Coming out of WWII, Jules was the first veteran to enroll in the Great Books program at St. John’s College in Annapolis. He waited tables in Annapolis and ran a mimeograph machine to keep alive, and finished college in 3 ½ years by going to school through the summer months.
It was at St. John’s College that he became interested in adult education and decided that he could follow his passion in the labor movement.
So he went to work in 1948 for the International Ladies Garment Workers Union. While working in Virginia, he also got involved with the telephone workers and helped them organize into the Communications Workers of America.
Working in Richmond, he was the CWA’s education director, public relations director, research director and director of legislation. And as he said, he also directed people to the public bathrooms. All of this ‘directing’ got the attention of the national organization of CWA, and he was brought to D.C. to become the union’s first education director.
Jules believed in adult education, and the CWA was a natural for him. He established eleven training centers at universities throughout the nation and began sending local officials through training program, everyone from shop stewards to presidents.
By 1955, he was on a Fulbright grant to study problems of labor education in Britain and finished his year by writing a report for the Fulbright Committee on adult education in the UK. Next, he went to Central and South America for the CWA to develop international training program, bringing representatives from 16 Latin American countries to Washington and putting them through a three-month program.

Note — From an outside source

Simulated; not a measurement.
{"formula": "Ba4Bi3ZnO12", "space_group": "Im-3m", "property": "electric field gradients and quadrupole couplings", "method": {"name": "r²SCAN", "program": "dft", "known_error": "In our tests on 74 crystals, 83 quadrupole couplings of various elements lay typically 10% from the measured ones, and within 25% four times in five, though small ones can be far off."}, "notes": ["The gradients are for atoms at rest. Vzz is the tensor's principal value of largest size. A coupling is the size of eQVzz/h, for the isotope's tabulated quadrupole moment Q (Stone, IAEA, INDC(NDS)-0833, 2021, and for Bi arXiv:2503.19488). A site's number counts its element's sites in the structure's order. The gradients are calculated with harder PAW data than usual, which can change the gradients at elements other than Bi by about a tenth.", "Spin–orbit coupling is left out, which can move the gradients at and beside Bi. In our tests it moved some heavy elements' by next to nothing, and Bi's in Bi₂Se₃ by over half."], "caution": "Some of these results are doubtful; see the notes after them.", "structure": {"cell": {"a": 8.498}, "sites": [["Ba", "8c", 0.25, 0.25, 0.25], ["Bi", "6b", 0, 0.5, 0.5], ["Zn", "2a", 0, 0, 0], ["O", "12d", 0.25, 0, 0.5], ["O", "12e", 0.2523, 0, 0]], "relaxed_in": "r²SCAN", "starting_structure": "a calculated one from the Alexandria database"}, "values": {"sites": {"Ba": {"Vzz_1e21_V_per_m2": -4.75, "asymmetry": 0.0, "isotope": "137Ba", "quadrupole_coupling_size_MHz": 27.1, "highest_NQR_line_MHz": 13.6}, "Bi": {"Vzz_1e21_V_per_m2": -24.4, "asymmetry": 0.0, "Vzz_axis": "along ⟨100⟩ (towards a neighbouring O)", "isotope": "209Bi", "quadrupole_coupling_size_MHz": 249, "highest_NQR_line_MHz": 41.4}, "Zn": {"Vzz_1e21_V_per_m2": 0.0}, "O1": {"Vzz_1e21_V_per_m2": 12.4, "asymmetry": 0.0, "isotope": "17O", "quadrupole_coupling_size_MHz": 7.65, "highest_NQR_line_MHz": 2.29}, "O2": {"Vzz_1e21_V_per_m2": 13.6, "asymmetry": 0.0, "isotope": "17O", "quadrupole_coupling_size_MHz": 8.4, "highest_NQR_line_MHz": 2.52}}}, "ground_state": {"method": "r²SCAN", "program": "dft", "energy_above_hull_meV_per_atom": 0, "magnetic_order": "none"}, "notes_on_the_results": {"notes": ["Among the atoms of Bi, Vzz lies along 3 different directions.", "By Löwdin's projections, Bi's p orbital along the axis of Vzz holds 0.57 electrons, and the two across it 0.56 each on average. These counts move charge from anions to cations, so they compare only between sites with like neighbours, and to about 0.03 electron. In our tests an imbalance of under 0.2 electron followed the gradient poorly.", "At Ba, O1 and O2, a coarser mesh of k-points may change the gradient by up to a quarter, or by 0.04 × 10²¹ V/m² where it is small.", "The remaining notes are on the crystal's structure and ground state.", "By the formula's charges, its Bi has a partly filled s shell, so in the real crystal those ions may split into two valences and open a gap. In our tests BaBiO₃, SrBiO₃ and BiO₂ were metals with one Bi site, but had gaps in lower forms with two."]}, "run_times": {"this_property": ["r²SCAN single point with electric field gradients (20 atoms, 9×9×9 k-mesh, 800 eV cutoff): 20 s on 16 vCPUs (AMD EPYC).", "r²SCAN single point with electric field gradients (20 atoms, 7×7×7 k-mesh, 800 eV cutoff): 37 s on 4 vCPUs (AMD EPYC).", "r²SCAN single point (20 atoms, 7×7×7 k-mesh): 21 s on 4 vCPUs (AMD EPYC).", "Together these used 9.2 vCPU-minutes."]}}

It was then that he found the Peace Corps, or the Peace Corps found him, and he was “on board” as they use to say in the early days, by December, 1961.
The truth is I never knew exactly what Jules Pagano did at the Peace Corps. True, he was always around, slipping smoothly in and out of other people’s offices, always looking dapper, always with time to chat, time to tell another story. For whatever the incident or occasion, he always had a story that was a bank shot off an event that was about to happen.

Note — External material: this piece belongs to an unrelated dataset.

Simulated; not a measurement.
{"formula": "V2FePt", "space_group": "P4/mmm", "property": "plasma frequency and Fermi velocity", "method": {"name": "r²SCAN", "program": "The DFT code and BoltzTraP2 26.3.1", "known_error": "In our tests on 28 metals, its plasma frequencies missed the measured ones by 13% in the median and were mostly too high, most of all in the magnets Fe and FeSn, at 1.7 and 2.6 times the measured."}, "notes": ["BoltzTraP2 interpolated the bands from 322 irreducible k-points. The sums over the Fermi surface are at 300 K, without spin–orbit coupling. The plasma frequency is Drude's, unscreened. All electrons are taken to have one mean free path λ, which isn't calculated. Correlations that make electrons heavier are left out.", "These are the figures of the magnetic order that is given, and can change much with that order.", "The remaining notes are on the crystal's structure and ground state.", "r²SCAN puts the magnetic metals Cr, Fe and Co too low in energy beside many of their compounds, so one that has been made can seem unstable, most of all where that element is among its competing phases.", "r²SCAN can give a metal moments that are too large, or that the real one lacks, and can choose the wrong order."], "structure": {"cell": {"a": 3.814, "c": 3.763}, "sites": [["V", "2e", 0, 0.5, 0.5], ["Fe", "1a", 0, 0, 0], ["Pt", "1c", 0.5, 0.5, 0]], "relaxed_in": "r²SCAN", "starting_structure": "a calculated one from the Alexandria database"}, "values": {"plasma_frequency_eV": 5.17, "rms_fermi_velocity_1e5_m_per_s": 4.17, "resistivity_times_mean_free_path_1e-16_ohm_m2": 8.15, "lowest_plasma_frequency_eV": 4.52, "highest_plasma_frequency_eV": 6.27, "resistivity_times_mean_free_path_along_best_axis_1e-16_ohm_m2": 5.79, "resistivity_times_mean_free_path_along_worst_axis_1e-16_ohm_m2": 10.2, "spin_polarisation_of_current_percent": 15}, "ground_state": {"method": "r²SCAN", "program": "dft", "energy_above_hull_meV_per_atom": 141, "magnetic_order": "ferrimagnetic"}, "notes_on_the_results": {"notes": ["The plasma frequency is 4.52 eV in the ab plane and 6.27 along c, with a root mean square of 5.17.", "The resistivity times λ is 10.2 × 10⁻¹⁶ Ω m² in the ab plane and 5.79 along c, with a harmonic mean of 8.15.", "The mean plasma frequency is 3.92 eV for the majority spin and 3.37 eV for the minority spin, which add in squares. In these sums the two spins have 0.50 and 0.30 states per eV and atom, with root-mean-square velocities of 4.01 and 4.42 × 10⁵ m/s. With one relaxation time, the current's spin polarisation is 15%, in favour of the majority spin."]}, "run_times": {"this_property": ["r²SCAN single point with band energies, 3 runs (4 atoms, 3,920 k-points, spin-polarised): from 8 s (bands at 322 k-points) to 24 s (bands at 135 k-points) on 16 vCPUs, summing to 41 s.", "BoltzTraP2, band interpolation and Boltzmann transport, 2 runs (4 atoms): 10 s (13 bands, 135 irreducible k-points) and 11 s (14 bands, 322 irreducible k-points) on 4 vCPUs (Intel Xeon).", "Together these used 12 vCPU-minutes."]}}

He seemed to us RPCVs not to have any authority at all at the agency. He wasn’t one of those Mad Men pushing themselves forward to be at the front of the room, but whenever there was a chance meeting of Shriver and Jules in the hallways of the old Maiatico Building at 806 Connecticut Avenue, Shriver would stop his customary charging about to talk to Jules. Shriver, we could see, genuinely liked the guy.
Years later, when I ran into Pagano in Washington, D.C., long after our time in the Peace Corps, Jules was wearing in his lapel one of those small buttons Shriver gave to those of us who were in the Peace Corps during his five years at the agency.
Of all the organizations that Jules had worked with and devoted his life to, from the CWA to the AFL-CIO, from the International Ladies Garment Workers Union to the Fulbright Scholars, it was Shriver’s pin from his Peace Corps years that he was wearing.
I was going to ask him why, but I didn’t have to; I knew why.